Briefing reporters at his office this afternoon, the Attorney General said that the people of Bangladesh including different organisations have been demanding punishment for war criminals for a long time.
Shaheed Janani Jahanara Imam moved for the trial of war criminals and the present government was fulfilling that demand, he said. “There is nothing contemptuous about the Mancha’s movement.”
Hossain said that the Gonojagoron Mancha is chanting slogans, demanding death for Chowdhury although the trial against him is still pending in the apex court. He expressed hope that the SC will acquit his client and will take stern action against the Mancha for contempt of court.
During the closing arguments, advocate Hossain told the court that Chowdhury was not involved in any crime against humanity as he was not in Bangladesh during the Liberation War. On the other hand, the Attorney General in his final argument prayed for upholding the death penalty against Chowdhury.
The Attorney General sought death penalty for Chowdhury saying that the charges brought against the accused have been proven beyond reasonable doubt.
Advocate Shahjahan, another counsel for the BNP leader, told the apex court that most of the prosecution witnesses gave false statements against his client before the ICT. “The prosecution witnesses gave hearsay statements against Chowdhury before the tribunal. Such hearsay statements were not reliable since they did not see him committing crimes during the Liberation War in 1971,” he stated.

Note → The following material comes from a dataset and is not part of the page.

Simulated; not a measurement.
{"formula": "Ag4Au3Ga", "space_group": "Immm", "property": "Bader charges", "method": {"name": "r²SCAN, with Bader's analysis of the density", "program": "our DFT code", "known_error": "In our tests on over 100 crystals, our DFT code's and VASP's mean charges of an element differed by 0.01 e in the median, and by about 0.3 e at most, in perchlorates, where our DFT code's match a calculation with all the electrons."}, "notes": ["Sites are numbered by element in the order of the structure's list, and are given only where an element's atoms differ by 0.05 e or more.", "A Bader charge is not an oxidation state: in a salt it's usually smaller, and in an alloy it also counts how the atoms share the space.", "Our own script averages the atoms' charges, and gives any maximum of the density on a bond between two like atoms of a non-metal or metalloid to those atoms.", "Electrons between the atoms, as in an electride, count as an atom's unless the density has a maximum there.", "The values leave out spin–orbit coupling."], "structure": {"cell": {"a": 4.643, "b": 4.713, "c": 12.651}, "sites": [["Ag", "4i", 0, 0, 0.2493], ["Ag", "4j", 0.5, 0, 0.1228], ["Au", "2a", 0, 0, 0], ["Au", "4j", 0.5, 0, 0.3777], ["Ga", "2c", 0.5, 0.5, 0]], "relaxed_in": "r²SCAN", "starting_structure": "a calculated one from the Alexandria database"}, "values": {"mean_charges_e": {"Ag": 0.11, "Au": -0.32, "Ga": 0.51}, "charges_of_unlike_sites_e": {"Au1": -0.22, "Au2": -0.36}, "mean_basin_volumes_Å3": {"Ag": 16.5, "Au": 19.3, "Ga": 14.2}}, "ground_state": {"method": "r²SCAN", "program": "our DFT code", "energy_above_hull_meV_per_atom": 79, "magnetic_order": "none"}, "notes_on_the_results": {"notes": ["The remaining notes are on the crystal's structure and ground state.", "The crystal's relaxation began in space group C2/m with 8 atoms in the primitive cell, and ended within 0.03 Å of the higher symmetry of space group Immm."]}, "run_times": {"this_property": ["Our DFT code, r²SCAN single point with Bader charges (8 atoms, 600 k-points): 11 s on 16 vCPUs (AMD EPYC)."]}}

The statements of prosecution witnesses should be cancelled and considering this legal point, his client should be acquitted of all charges, Shahjahan argued.
Salahuddin was arrested on December 15, 2010 in connection with a case for attack on a vehicle and was later shown arrested on December 9 that year in a case for crimes against humanity.
On April 4, 2012, the ICT indicted Chowdhury for his involvement in crimes against humanity during the 1971 Liberation War on 23 counts under different provisions of Section 3 (2) of the International Crimes (Tribunals) Act 1973.
On October 1, 2013, the three-member International Crimes Tribunal-1 led by Justice ATM Fazle Kabir found Chowdhury guilty on nine of the 23 charges brought against him. The tribunal handed him death penalty on four counts, 20 years in jail on three charges and five years in jail on two other charges.
The ICT-1 found Salauddin, son of Pakistan Convention Muslim League President Fazlul Quader Chowdhury, guilty of genocide at Rauzan and murder of minority Hindu community members, including Nutan Chandra Singh, the founder of Kundeshwari Owsadhalay of Gohira, Awami League leaders and supporters of Bangladesh’s war of independence.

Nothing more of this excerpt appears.